But now the sun is back in full view this morning and I’m feeling pretty cheerful. I spent a part of yesterday afternoon baking a massive German BlitzTorten (look, we might as well get ready…just kidding). I did the recipe times eight, which turned out to be a lot of cake. Way too much cake. But I’m hoping it will be enough to feed Shepherd’s Bowl. We had a couple meet at our community meal, and keep sitting together, and finally get married last month. So I said I’d make a massive celebratory cake. But I’m not decorating it because I only produce cake wrecks. I shoved it off on a friend who always makes everything look beautiful, no matter what it is.

Of course, then I had a string of terrifying dreams. I dreamt that the cake was up on a shelf and there was no way to reach it. I dreamt that I forgot to cook the rest of the meal. I dreamt that I went into my atria and took everything out and put it in the hallway and then was called away to view a car wreck. I’m sure all these dreams point to some underlying reality, that in this new Trumpian world there will be cake but there will only be cake and we won’t be able to reach it. Chaos and sorrow in other words.

The main thing, I always think, is that things are never quite as wonderful as you think they will be, nor as terrible. The one exception is war which is always worse. But in ordinary life, when you build something up in your mind, it always falls slightly short of your imagined glory. Or when you dread something terribly, it usually turns out to be bearable after all. That’s why it’s good sometimes to be surprised, and to keep your expectations, especially of yourself, fairly low.

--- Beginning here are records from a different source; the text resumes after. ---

Calculated properties

Formula; Space group; Method; Result
tetragonal Ga4GeS4; No. 82; r2SCAN; "m*e along the lightest axis 0.20 m₀; maximum directional electron effective mass 0.22 m₀; electron DOS mass 0.20 m₀; energy separation to the next conduction band at the CBM 2.20 eV; smallest splitting between the lowest and next conduction bands near the conduction band minimum 1.97 eV; mh* along the lightest direction 1.34 m₀"
monoclinic Cu2BaO2; No. 12; r2SCAN; "m*e along the lightest axis 0.14 m₀; maximum directional electron effective mass 1.01 m₀; electron DOS mass 0.31 m₀; energy separation to the next conduction band at the CBM 1.58 eV; smallest splitting between the lowest and next conduction bands near the conduction band minimum 1.49 eV; mh* along the lightest direction 0.23 m₀"
trigonal BiYAg2S4; No. 156; PBE; "m*e along the lightest axis 0.15 m₀; maximum directional electron effective mass 7.93 m₀; electron DOS mass 0.41 m₀; energy separation to the next conduction band at the CBM 1.47 eV; smallest splitting between the lowest and next conduction bands near the conduction band minimum 1.33 eV; mh* along the lightest direction 1.15 m₀"
rhombohedral In2MgGeO6; No. 146; r2SCAN; "m*e along the lightest axis 0.25 m₀; maximum directional electron effective mass 0.26 m₀; electron DOS mass 0.25 m₀; energy separation to the next conduction band at the CBM 3.70 eV; smallest splitting between the lowest and next conduction bands near the conduction band minimum 3.61 eV; mh* along the lightest direction 2.95 m₀"
NaTl2ScCl6; Fm-3m; r2SCAN; "m*e along the lightest axis 3.819 m₀; maximum directional electron effective mass 3.819 m₀; electron DOS mass 8.415 m₀; energy separation to the next conduction band at the CBM 0.00 eV; mh* along the lightest direction 2.064 m₀; effective hole mass mh* along the direction of largest mass 2.064 m₀"
trigonal Ga2CdI2Br6; No. 147; r2SCAN; "m*e along the lightest axis 0.48 m₀; maximum directional electron effective mass 1.65 m₀; electron DOS mass 0.65 m₀; energy separation to the next conduction band at the CBM 1.04 eV; smallest splitting between the lowest and next conduction bands near the conduction band minimum 0.90 eV; mh* along the lightest direction 10.34 m₀"
orthorhombic ScSI; No. 59; r2SCAN; "m*e along the lightest axis 1.29 m₀; maximum directional electron effective mass 5.28 m₀; electron DOS mass 6.61 m₀; energy separation to the next conduction band at the CBM 0.02 eV; smallest splitting between the lowest and next conduction bands near the conduction band minimum 0.00 eV; mh* along the lightest direction 0.22 m₀"
monoclinic ZnSiSbAs; No. 9; r2SCAN; "m*e along the lightest axis 0.21 m₀; maximum directional electron effective mass 0.25 m₀; electron DOS mass 0.85 m₀; energy separation to the next conduction band at the CBM 0.00 eV; smallest splitting between the lowest and next conduction bands near the conduction band minimum 0.00 eV; magnitude of the exchange splitting of the conduction band edge 0.00 eV"
rhombohedral Mg4LiSb2As; No. 166; r2SCAN; "m*e along the lightest axis 0.28 m₀; maximum directional electron effective mass 0.40 m₀; electron DOS mass 1.09 m₀; energy separation to the next conduction band at the CBM 0.21 eV; smallest splitting between the lowest and next conduction bands near the conduction band minimum 0.10 eV; mh* along the lightest direction 0.60 m₀"
CuGa2Si2As5; C2; r2SCAN; "m*e along the lightest axis 0.14 m₀; maximum directional electron effective mass 0.27 m₀; electron DOS mass 0.72 m₀; energy separation to the next conduction band at the CBM 1.21 eV; smallest splitting between the lowest and next conduction bands near the conduction band minimum 0.42 eV; magnitude of the exchange splitting of the conduction band edge 0.00 eV"
hexagonal NaGeP; No. 186; PBE; "m*e along the lightest axis 0.24 m₀; maximum directional electron effective mass 0.44 m₀; electron DOS mass 0.94 m₀; energy separation to the next conduction band at the CBM 1.08 eV; smallest splitting between the lowest and next conduction bands near the conduction band minimum 0.90 eV; mh* along the lightest direction 0.18 m₀"
tetragonal MnNaSb; No. 129; r2SCAN; "m*e along the lightest axis 1.15 m₀; maximum directional electron effective mass 1.20 m₀; electron DOS mass 2.29 m₀; energy separation to the next conduction band at the CBM 0.00 eV; smallest splitting between the lowest and next conduction bands near the conduction band minimum 0.00 eV; mh* along the lightest direction 0.44 m₀"
trigonal lanthanum oxyselenide; No. 164; r2SCAN; "m*e along the lightest axis 0.95 m₀; maximum directional electron effective mass 1.13 m₀; electron DOS mass 1.58 m₀; energy separation to the next conduction band at the CBM 1.55 eV; smallest splitting between the lowest and next conduction bands near the conduction band minimum 1.34 eV; mh* along the lightest direction 0.86 m₀"
trigonal ordered BSe0.25S0.75; No. 156; r2SCAN; "m*e along the lightest axis 0.31 m₀; electron DOS mass 3.38 m₀; energy separation to the next conduction band at the CBM 0.34 eV; smallest splitting between the lowest and next conduction bands near the conduction band minimum 0.26 eV; mh* along the lightest direction 0.32 m₀; effective hole mass mh* along the direction of largest mass 2.29 m₀"
orthorhombic PdGeS3; No. 51; r2SCAN+rVV10; "m*e along the lightest axis 0.30 m₀; maximum directional electron effective mass 1.08 m₀; electron DOS mass 0.76 m₀; energy separation to the next conduction band at the CBM 0.76 eV; smallest splitting between the lowest and next conduction bands near the conduction band minimum 0.60 eV; magnitude of the exchange splitting of the conduction band edge 0.00 eV"
tetragonal Al2BaTe4; No. 97; r2SCAN+rVV10; "m*e along the lightest axis 0.31 m₀; maximum directional electron effective mass 0.34 m₀; electron DOS mass 0.32 m₀; energy separation to the next conduction band at the CBM 1.33 eV; smallest splitting between the lowest and next conduction bands near the conduction band minimum 1.25 eV; mh* along the lightest direction 0.43 m₀"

See, most people think they are good. That God is happy with them. (That was that evangelical poll, remember?) That they are definitely going to heaven. It is other people who are evil and wrong. So when we wake up in the morning and find out that “our country is not who we thought it was” or “how could this have happened”, we probably took a wrong turn when we always thought the enemy was Out There.

Gazing at the wondrous pictures of hundreds of young Clinton supporters weeping over their loss, sobbing because they had never imagined such a possibility, I thought to myself–a parent that doesn’t early on introduce the idea of personal wrong doing, another word might be Sin, into the world view of the child is only helping that child to grow up to be someone who will endure endless disappointment. The expectations of the self being too high, the whole world becomes your Disappointing Enemy.

Acknowledging yourself as a sinner, and all the world in need of a savior, is the cheerfullest and most emotionally strengthening thing you can do. You are part of the problem. And so all other parts of the problem can be your friend. You can reach across the aisle and join hands, making a love chain of cake eating chaos producers.

Or I suppose we could spend the next four years hunkered down in grief and blame, beating back reality with every ounce of everything that we have left of us. That’s worked well the last eight years.